* _Task_
From the listing below, copy only the lines from the line that contains "Task: estimate the r2SCAN+U result" to the line that contains "Q: What does r2SCAN+U give for rhombohedral", counting those two lines as part of the copy.

* _Information provided_
First-principles data

According to DFT-PBEsol, SrZrAs2O8 in C2/m has an elastic Debye temperature θ$_D$ of 380.8 K.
Computed values

Task: estimate the r2SCAN+U result for trigonal nickel chromium oxide (Ni3Cr10O18) in P-3.
Answer: effective mass of electrons 14.00 m_e

Task: estimate the r2SCAN+rVV10 result for orthorhombic cesium lithium strontium chloride (Cs2LiSrCl5) in Cmc2_1.
Answer: effective mass of electrons 0.53 m_e

Q: What does r2SCAN+U give for rhombohedral lithium uranium oxide (Li7UO6) in R3?
A: The effective mass of electrons is 4.10 m_e.

Q: What does r2SCAN+rVV10 give for monoclinic CsRbAu2ZrTe4 in P2?
A: The effective mass of electrons is 0.61 m_e.

Task: estimate the r2SCAN+U+rVV10 result for triclinic cesium silver molybdenum bromide (CsAg2MoBr8) in P-1.
Answer: effective mass of electrons 1.70 m_e

Q: What does r2SCAN meta-GGA give for kesterite silver zinc tin sulfide?
A: The effective mass of electrons is 0.17 m_e.

Q: What does r2SCAN+U give for monoclinic rubidium thallium molybdenum fluoride (Rb2TlMo3F12) in C2/m?
A: The effective mass of electrons is 1.60 m_e.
AgCu3Al4Te8 [P1] by r²SCAN+rVV10 -> net magnetic moment μ 0.0 μ_B/atom
Ca9Sn3O2 [P-3m1] by HSE06 -> calculated E_gap 0.5 eV
Cs2SnTe4 [Pnma] by r²SCAN+rVV10 -> net magnetic moment μ 0.0 μ_B/atom
HfZr3N4 [P-3m1] by r²SCAN -> E_form -2.0 eV/atom
Mo3Pd13 [Amm2], carbon interstitial defect (C_i) by r²SCAN -> binding energy of an extra carbon atom to the host lattice -0.44 eV, relaxation volume of one C interstitial 7.9 Å^3, difference in total cell magnetic moment (with minus without one interstitial C atom) 0.00 μ_B
In3GaSb4 [P-43m] by HSE06 -> calculated minimum vertical gap between the valence and conduction bands 0.31 eV, crystal density 5.59 g/cm^3, ΔE vs. competing phases 12 meV/atom
Ca2Sb2S5 [P2_1/c] by r²SCAN+rVV10 -> calculated E_gap 1.8 eV
defect chalcopyrite ZnAl2Se4, (100)-oriented surface by r²SCAN -> VBM depth below vacuum 6.1 eV
Nb3Ni3Ga2 [Cmcm], (100)-oriented surface, spin polarization neglected by r²SCAN -> workfunction 4.3 eV
Li2PbO3 [C2/c] by r²SCAN -> cell volume per atom 11 Å^3/atom
Al4SnO7 [Pmn2_1], thallium dopant on a tin site (TlSn) by r²SCAN, against HSE06's band edges -> donor level below the CBM 4.47 eV, acceptor ionization energy 0.95 eV, ionization energy of the deepest defect level, measured from the nearer band edge 0.95 eV
Sc2O2(SeO3) [P2_1/c], (11-1)-oriented surface by r²SCAN -> surface energy per unit area 0.8 J/m²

Computed values

We ran SevenNet-l3i5 (machine-learned potential) on Mo2CGe (space group P-6m2, No. 187) (remark: without LO-TO splitting) and found that its highest optical phonon frequency at Γ is 455 cm⁻¹.

Experimentally, ZnSe (zinc blende, F-43m) at ambient pressure has a highest zone-centre phonon of 205 cm⁻¹ (powder, 300 K, Raman scattering). We ran DFT (PBEsol) on zinc blende ZnSe (at a pressure of 1.5 GPa) (remark: without LO-TO splitting) and found that its highest optical phonon frequency at Γ is 218 cm⁻¹.

When TiAgGa2 (space group I-4m2, No. 119) is calculated with PET-OMat-S (machine-learned potential) (remark: without LO-TO splitting), the highest optical phonon frequency at Γ is 227 cm⁻¹.

When Ni3Cu3Sn2 (space group P-6m2) is calculated with MACE-MPA-0 (machine-learned potential) (remark: without LO-TO splitting), the highest optical phonon frequency at Γ is 212 cm⁻¹.

When ScAlN2 (space group R-3m, No. 166) is calculated with PET-OMAD-S (machine-learned potential) (remark: without LO-TO splitting), the highest optical phonon frequency at Γ is 675 cm⁻¹.

When trigonal magnesium antimonide (at a pressure of 1 GPa) is calculated with DFT (LDA) (remark: without LO-TO splitting), the highest optical phonon frequency at Γ is 256 cm⁻¹.

We ran Stillinger-Weber (force field) on Cd2HgSSe2 (space group I-4m2) (remark: without LO-TO splitting) and found that its highest optical phonon frequency at Γ is 367 cm⁻¹.

When TaNbSi4 (space group P4/mmm, No. 123) is calculated with rev-vdW-DF2 (remark: without LO-TO splitting), the highest optical phonon frequency at Γ is 334 cm⁻¹.

In the lab, RbCl (Fm-3m) shows a highest zone-centre phonon of 118 cm⁻¹ (film, far-infrared transmission). We ran DFT (PBEsol) on rock salt rubidium chloride (remark: without LO-TO splitting) and found that its highest optical phonon frequency at Γ is 113 cm⁻¹.

When TiMoAlC (space group P63mc) is calculated with DFT (PBEsol) (remark: without LO-TO splitting), the highest optical phonon frequency at Γ is 692 cm⁻¹.

We ran DFT (PBEsol) on antifluorite sodium telluride (-1.6% (001) biaxial strain) (remark: without LO-TO splitting) and found that its highest optical phonon frequency at Γ is 158 cm⁻¹.

When NaMoO2 (space group R-3m, No. 166) is calculated with DFT (PBEsol) (remark: without LO-TO splitting), the highest optical phonon frequency at Γ is 635 cm⁻¹.

When Al4Sb3As (space group R3m, No. 160) is calculated with PET-MAD-S 1.6 (machine-learned potential) (remark: without LO-TO splitting), the highest optical phonon frequency at Γ is 355 cm⁻¹.

When ε-titanium dihydride (space group I4/mmm, No. 139) is calculated with DFT (PBEsol) (remark: without LO-TO splitting), the highest optical phonon frequency at Γ is 1371 cm⁻¹.

We ran DFT (PBEsol) on InAlNSb (space group R3m, No. 160) (remark: without LO-TO splitting) and found that its highest optical phonon frequency at Γ is 664 cm⁻¹.

As measured, KCl (Fm-3m) at ambient pressure has a highest zone-centre phonon of 145.4 cm⁻¹. When rock salt potassium chloride (space group Fm-3m, No. 225) (at a pressure of 2 GPa) is calculated with PET-OMAD-S (machine-learned potential) (remark: without LO-TO splitting), the highest optical phonon frequency at Γ is 167 cm⁻¹.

Simulation summary

HSE06 predicts that RhBa (P6_3/mmc) has an energy of formation of -0.23 eV per atom.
Simulation summary

DFT-PBEsol predicts that ordered In$_{0.5}$Al$_{0.25}$Ga$_{0.25}$S (No. 5) has a directionally averaged hole effective mass (harmonic mean) of 0.491 m_e, an arithmetic mean of the Voigt and Reuss shear moduli of 10.64 GPa, a Hill-averaged Young's modulus of 27.69 GPa, an ω$_{max}$(Γ) of the simulation cell of 454.1 cm-1, a mixing energy relative to InAlS$_{2}$ and InGaS$_{2}$ in the P$\bar{1}$ structure of 1.277 meV/atom and a Poisson's ratio (Voigt–Reuss–Hill average) of 0.302.
r2SCAN+rVV10 gives AgCuCdSnSe2S2 (P1) (remark: doubtful: the gap is so narrow that the bands may be inverted) a directionally averaged hole effective mass (harmonic mean) of 0.391 m_e.
DFT (LDA) predicts that ZnHgMgTe$_{3}$ (No. 25) has a directionally averaged hole effective mass (harmonic mean) of 0.154 m_e.
DFT (LDA) gives Ga$_{4}$CdP$_{4}$Se (No. 160) a directionally averaged hole effective mass (harmonic mean) of 0.208 m_e.
r2SCAN+D4 gives Ra$_{2}$Rb$_{2}$O$_{3}$ (No. 12) (remark: doubtful) a directionally averaged hole effective mass (harmonic mean) of 1.955 m_e.
DFT-PBEsol gives ZnCdMgTe$_{3}$ (No. 8) a directionally averaged hole effective mass (harmonic mean) of 0.258 m_e, an arithmetic mean of the Voigt and Reuss shear moduli of 15.43 GPa, a Hill-averaged Young's modulus of 41.22 GPa, a Poisson's ratio (Voigt–Reuss–Hill average) of 0.336 and an isotropic aggregate V$_{P}$ of 3.498 km/s.
BLYP gives ordered Na$_{0.5}$Cs$_{0.5}$BaCl$_{3}$ (No. 146) (remark: doubtful) a directionally averaged hole effective mass (harmonic mean) of 5.234 m_e.
DFT (r2SCAN) predicts that IrLiRb$_{2}$I$_{2}$Br$_{4}$ (No. 12) (remark: doubtful) has a directionally averaged hole effective mass (harmonic mean) of 2.179 m_e.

First-principles data

CsBiF6 (Fm-3m) by PBE0 -> formation energy -2.3 eV per atom
Ti4NbS5 (P-6m2, #187) by r2SCAN -> volume 15 Å³/atom
Ce2EuO4 (Fd-3m, #227) by r2SCAN -> crystal density 6.34 g/cm3, energy above the convex hull of competing phases 57 meV per atom, cohesive energy of the solid 6.49 eV per atom
KAs2BrCl6 (Cmcm) by r²SCAN+rVV10 -> net spin moment 0.0 μB per atom
gallium(III) iodide (P21/c, #14) by r²SCAN+D4 -> crystal density 4.48 g/cm3, energy above the convex hull of competing phases -119 meV per atom [measured: density 4.5 g/cm³ (monoclinic, 298 K)]
MnFeGaO4 (Imma, #74), transition: Curie by r²SCAN linear response -> Curie-Weiss temperature from linear response -1109 K, magnon bandwidth from linear-response theory 123 meV
CaLaCu (P21/m, #11) by r2SCAN -> formation energy -0.1 eV per atom
NaGaH4 (P3121) by HSE06 -> computed minimum direct band gap 6.24 eV
K3FeBrF5 (P4/m) by r²SCAN+U -> net spin moment 0.0 μB per atom
La2PdSe4 (I-42d, #122) by r²SCAN+rVV10 -> formation energy -1.5 eV per atom
Cd3PI3 (Pm) by r²SCAN+rVV10 -> volume 35 Å³/atom
Lu3NS3 (R3c, #161) by HSE06 -> computed band-gap energy 3.3 eV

* _The answer_
Task: estimate the r2SCAN+U result for trigonal nickel chromium oxide (Ni3Cr10O18) in P-3.
Answer: effective mass of electrons 14.00 m_e

Task: estimate the r2SCAN+rVV10 result for orthorhombic cesium lithium strontium chloride (Cs2LiSrCl5) in Cmc2_1.
Answer: effective mass of electrons 0.53 m_e

Q: What does r2SCAN+U give for rhombohedral lithium uranium oxide (Li7UO6) in R3?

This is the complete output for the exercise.